The science is quite clear that climate change will add to the challenges we face in managing our water supply, water quality, flood risks, wastewater, aquatic ecosystems, and energy production. These new stresses are likely to be felt first in the western United States, the fastest growing region of the nation. From 2000 to 2010, Nevada grew the most at 35.1 percent, followed by Arizona, Utah, Idaho and Texas. Nevada is the only state that has maintained a growth rate of 25.0 percent or greater for the last three decades,1 with some of the fastest growth in the driest areas.

Earlier this week, the Department published the report called for under Section 9503(c) of the SECURE Water Act (Report). The Report synthesizes existing peer-reviewed literature on climate change, and also features an original assessment of climate change implications for snowpack and natural hydrology. The Report provides a presentation of Reclamation's work to date on assessing the effects and risks from global climate change on water resources in each major Reclamation river basin; the impact of global climate change on operations in each of these basins; mitigation and adaptation strategies to address global climate change; and each coordination activity conducted by the Department within Federal and state water resource agencies.

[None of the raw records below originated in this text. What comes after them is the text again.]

Computed values

Ge3 N7 Se1 Si3 (R3), dopants far apart | RPBE (remark: doubtful: it includes the strain energy of another functional's geometry) | binding energy Eb of the defect pair (negative for attraction) 0.101 eV
(100)-oriented C1 Si5 surface (Imm2), 7.1 Å slab | PBEsol (remark: doubtful) | density of states N(E) averaged over approximately EF ± 0.2 eV 0.145 states/eV per atom
bismuth iodide (BiI) (P-1), Te_{I} (site 4 of 4), site fraction 1/16 | PBE+D3(BJ) | cell parameter a 4.387 Å | b 7.416 Å | c-axis lattice parameter 19.87 Å | mean distance between the dopant and its 2 nearest neighbours 2.995 Å | change in average atomic volume -1.333 %
calcium silver phosphide (CaAg2P2) (I4/mmm), (100) surface plane, 4.2 Å slab | PBE (remark: doubtful) | density of states N(E) averaged over approximately EF ± 0.2 eV 0.287 states/eV per atom
Cr1 K1 S7 Sb2 (C2) | r2SCAN | largest local magnetic moment (spin contribution) 2.904 μ_B
Ti (Fm-3m), neutral Ti vacancy, 27-atom cell, from the pure elements | revTPSS (remark: doubtful: it includes the strain energy of another functional's geometry) | E_f 2.42 eV; vs experiment: Ti (P63/mmc): vacancy formation energy = 1.27 eV
niobium sulfide (NbS) (P-6m2), Ta_{Nb}, 5.56% Ta substitution | r2SCAN | density of states N(E) averaged over approximately EF ± 0.4 eV 0.581 states/eV per atom
yttrium scandium indium nitride (YSc2In2N5) (C2/m), (100) surface plane, 14.0 Å slab | HSEsol (remark: doubtful: the gap is so narrow that the bands may be crossed or inverted) | theoretical smallest direct gap 0.511 eV
PdAg2 (C2/m) | PBEsol | mean atomic volume 15.8 Å³/atom
Ti2HfCN2 (Imm2), Fe substituting for Ti (site 2 of 2), 1 in 10 | PET-OMat-S (machine-learned potential) | energy of substitution 3.63 eV
low cristobalite (SiO2) | PBE | theoretical band gap Eg 5.50 eV; vs experiment: SiO2 (quartz, P3121): band gap = 9.0 eV (approximate)
(0001)-oriented alpha-Ga2O3 surface, 4.5 Å slab | PET-OMat-S (machine-learned potential) | γ_surf 0.99 J m⁻²
strontium copper oxide (SrCu2O3) (Cmmm), (100) surface plane, 5.9 Å slab | r2SCAN | avg. NN distance rNN 2.003 Å | vertical distance between the film's topmost and bottommost nuclei 4.012 Å | smallest interatomic separation 1.859 Å
gallium scandium aluminum oxide (GaScAl2O6) (P2_1/c) | MACE-MPA-0 (machine-learned potential) | highest Gamma-point phonon wavenumber of the calculated cell 746.5 1/cm
(11-20)-oriented intermetallic YSc surface (P-6m2), 13.8 Å slab | PBEsol | avg. NN distance rNN 3.253 Å | vertical distance between the film's topmost and bottommost nuclei 12.20 Å | smallest interatomic separation 3.177 Å
(100)-oriented rutile-type WO2 surface, 12.5 Å slab | PBEsol | density of states N(E) averaged over approximately EF ± 0.2 eV 0.286 states/eV per atom
(101)-oriented γ-TiCu surface, 13.8 Å slab | r2SCAN | γ_surf 2.39 J m⁻²
(10-11)-oriented Ag surface (R-3m), 12.3 Å slab | r2SCAN | theoretical band gap Eg 0.00 eV; vs experiment: bulk Ag (Fm-3m): band gap = 0 eV (a metal, no gap)
Al2 As1 P1 (P-4m2) | PBE+D3(BJ) (remark: doubtful: it includes the strain energy of another functional's geometry) | formation energy referenced to the F-43m phases of AlAs and AlP 6.978 meV per atom
(11-20)-oriented B1 In1 P2 surface (R3m), 7.3 Å slab | r²SCAN+SOC (remark: doubtful: it includes the strain energy of another functional's geometry) | γ_surf 0.20 J m⁻²
Ge4 Si1 (C2/m), As_{Ge} (site 4 of 4), site fraction 1/24 | PET-OMat-S (machine-learned potential) | energy of substitution 0.21 eV
Si2CGe (P3m1), (11-20) surface, 8.5 Å film | PBE (remark: doubtful) | density of states N(E) averaged over approximately EF ± 0.2 eV 0.175 states/eV per atom
LiFeSTe (P3m1) | SevenNet-0 (machine-learned potential) | mean atomic volume 21.1 Å³/atom
titanium tantalum silicide (TiTaSi2) (Immm), (010) surface plane, 4.5 Å slab | PBE | density of states N(E) averaged over approximately EF ± 0.2 eV 0.591 states/eV per atom
(010)-oriented C1 N5 Ti6 surface (C2/m), 13.6 Å slab | PBE | vacuum work function 3.03 eV
indium scandium aluminum oxide (In2ScAlO6) (R3) | PBEsol | mh* (harmonic average over directions) 1.553 m_0 | modulus of rigidity (Hill average) 77.28 GPa | Hill-averaged Young's modulus 203.4 GPa | elastic tensor component C11 321.0 GPa | elastic tensor component C12 164.4 GPa | elastic tensor component C13 116.7 GPa
indium aluminum oxide (InAlO3) (R32) | r²SCAN+D3(BJ) | enthalpy of formation -2.52 eV per atom
tin lead germanide (SnPb2Ge3) (I-4m2), (100) surface plane, 4.5 Å slab | PBE | electron affinity (EA) 4.02 eV
(11-20)-oriented In2 P1 Sb1 surface (R-3m), 7.9 Å slab | PBEsol | vacuum work function 4.55 eV
tin germanide (SnGe2) (Imm2), (010) surface plane, H-passivated thin film, t = 19.3 Å | PBE | nucleus-to-nucleus film thickness excluding hydrogen atoms 17.02 Å | minimum pair distance r_min (H atoms omitted) 2.483 Å
Hf3 N6 O1 Zr4 (P-1), near configuration | PET-OMat-S (machine-learned potential) | binding energy Eb of the defect pair (negative for attraction) 0.128 eV
MgZnO2 (P3m1), Ag substituting for Zn, under +0.8% of biaxial strain in the (0001) plane, 1 in 9 | PBE | net spin magnetisation per cell 0.999 μ_B | largest local magnetic moment (spin contribution) 0.274 μ_B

The Report re-emphasizes other scientific studies which conclude that in the 21st century temperatures may increase by roughly 3 to 4 degrees Celsius (°C) in the Western United States. This increase is in addition to the approximate 1-2 °C average warming experienced across much of the West during the 20th Century. Also, in the coming years, it is likely that the northwestern and north central portions of the United States will have greater rainfall (e.g., Columbia and Missouri basins), while the southwestern and south central portions are expected to have less precipitation (e.g., San Joaquin, Truckee, middle to lower Colorado, and Rio Grande basins). For the areas in between trends in precipitation have not yet been identified, though increasing temperatures may still affect water supply availability (e.g., Klamath and Sacramento River Basins). April 1st snowpacks are projected in the Report to decrease for almost all of the Western United States and annual water supplies may change, with the peak flow in snow-pack dominated watersheds occurring earlier.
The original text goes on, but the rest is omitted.